Their primary home venue is the Sydney Showground (Skoda Stadium), which is operated by the Royal Agricultural Society, yet this ground will also be used for a range of other activities including the Royal Easter Show.
The second home venue in Sydney is ANZ stadium, originally the athletics venue for the 2000 Sydney Olympic Games, and although the capacity is now less than for the Games, it can still hold over eighty thousand spectators.
The established AFL team in Sydney, the Sydney Swans, have an average attendance of just thirty-three thousand spectators for the games that they play at ANZ Stadium. In such a big arena, even that size crowd results in a lack of atmosphere, which lessens the feeling of intimidation for opposition players and encouragement for the home side.
The first GWS first game, a local derby against the Swans, will be played at ANZ. While the Swans have a substantial membership base, GWS have (as of January 2012) only secured around 4000 members, which will result in Giants fans being outnumbered by their counterparts in a half-empty stadium.
While the former Olympic stadium has been the site of historic sporting achievements, it has not yet established a tradition as an Australian football venue, and so the sense of place has not been established in this context.
The third home venue for GWS will be Canberra’s Manuka Oval, as the AFL are keen for GWS to establish a presence in the ACT as well as New South Wales.
While this may provide GWS with a larger fan-base, it is unlikely that many fans from Sydney will travel to Canberra (and vice versa), given that GWS’s primary home venue is almost 300 kilometres from Manuka Oval.
The fourth home venue, Blacktown Olympic Park, while it was the home ground for GWS in 2011 when they were playing in the North East Australian Football League (NEAFL), will only be a stop-gap home while renovation work on Skoda Stadium is finished.
Sports fandom is often compared to religion, and one of the key aspects of this is the place of worship, in the case the stadium.
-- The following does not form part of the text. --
Computed values

## Li8CdGa2 [R-3m]
DFT (r2SCAN) results
interband ε2 (3 eV): 7.4
interband ε2 (5 eV): 3.4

The stadium becomes a sacred place where fans feel a connection to their team and those around them.
It becomes a place of pilgrimage and fans will revisit the site of significant moments in the team’s history and further develop their bond with the team.
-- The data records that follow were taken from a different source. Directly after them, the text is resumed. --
First-principles data

1. Ti2Ir (I4/mmm): GGA-PBEsol bulk modulus 197 GPa
2. Ca3RhGa3Ge2 (P-62m): GGA-PBEsol bulk modulus 71 GPa
3. CsCdAs (P4/nmm): GGA-PBEsol bulk modulus 21 GPa
4. SbP3 (R3): GGA-PBEsol bulk modulus 39 GPa
5. Na2LiRhH6 (Fm-3m): MACE-MPA-0 (machine-learned potential) bulk modulus 44 GPa
6. A15 W3Si: GGA-PBEsol bulk modulus 297 GPa
7. La2PoTe (P4/mmm): HSEsol bulk modulus 61 GPa
8. In12SeS3 (R-3m): GGA-PBEsol bulk modulus 40 GPa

In addition to the place of worship, another aspect of religious veneration is the use of iconography in the form of statues and other religious paraphernalia to honour the significant figures within the religion.
In the case of sports worship it is common for this veneration to include the erection of statues of players, images of current or past teams, or the naming of parts of the ground after significant individuals.
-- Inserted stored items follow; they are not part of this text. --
Computed values

At the the study of doping limits (r2SCAN+rVV10, against HSE06's band edges) level, SnGe$_4$Si$_{11}$ (F$\bar{4}$3m, No. 216) shows a p-type Fermi level limit above E$_v$ of -1.46 eV and an E$_C$ − E$_F$ at the n-type doping limit of -0.78 eV.
According to r2SCAN meta-GGA, the scandium copper silicide Sc$_2$CuSi$_2$ (P4/mbm, No. 127) has a shear modulus G of 75 GPa and a tensile modulus of 184 GPa.
At the r2SCAN meta-GGA level, a (011) slab of calcium nickel silicide Ca$_2$NiSi$_3$ (C222$_1$, No. 20) (non-spin-polarized) shows an E$_{surf}$ of 1.00 J m⁻².
At the r2SCAN+U level, Ca$_8$Ni$_{15}$AlO$_{24}$(O$_2$)$_8$ (Pm, No. 6) shows a net magnetization of 0.02 μ_B/atom.
At the GGA-PBEsol level, the hafnium nitride Hf$_{11}$N$_{12}$ (P$\bar{3}$m1, No. 164) shows a crystal density of 13.32 g/cm3, a decomposition energy (negative if stable) of 85 meV atom⁻¹ and a density of states at the Fermi level of 0.23 per eV per atom.
According to r2SCAN meta-GGA, the cerium scandium antimonide CeScSb$_2$ (Fd$\bar{3}$m, No. 227) (remark: the magnetic order is undecided) has a highest magnetic moment on any atom of 1.01 μ_B, a saturation magnetization of 0.00 T, an abs((N_↑ − N_↓)/(N_↑ + N_↓)) at E$_F$ of 0.00 % and an E(lowest non-FM order) − E(FM) of -35 meV per magnetic atom.
At the GGA-PBEsol level, a (310) slab of sodium rhenium oxide NaReO$_3$ (Pm$\bar{3}$m, No. 221) shows an E$_{surf}$ of 1.15 J m⁻².
At the r2SCAN meta-GGA level, the (100) surface of ZnBeS2 (F-43m) shows an E$_{surf}$ of 0.87 J m⁻².
According to HSE06 hybrid DFT, the copper chromium iridium oxide Cu$_3$Cr$_2$IrO$_6$ (C2/m, No. 12) has a calculated band gap of 2.87 eV.
According to HSE06, as a correction to r2SCAN, the (101) surface of ZnHfTa2O8 (P2) (remark: a learned potential puts a cut that couldn't be used 0.22 J/m² lower) has an electron affinity (EA) from the HSE06 hybrid functional of 3.04 eV and an IP_HSE06 of 8.52 eV.
At the r2SCAN meta-GGA level, YAlO3 (Ia-3) shows an incompressibility of 170 GPa. In experiments on YAlO3 (GdFeO3-type perovskite, Pnma), the bulk modulus is 192 GPa (isothermal, from high-pressure compression).
According to r2SCAN+rVV10, pyrite-type CdS$_2$ has an incompressibility of 71 GPa.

Without one designated home venue it will be more difficult for GWS to develop a sacred site, and to develop the levels of identification that their fans are supposed to feel. Given the lack of ground ownership, it will be difficult for GWS to personalise a ground in this manner.
It remains to be seen if the nomadic lifestyle of GWS in its start-up years will impact on either their on-field and off-field success.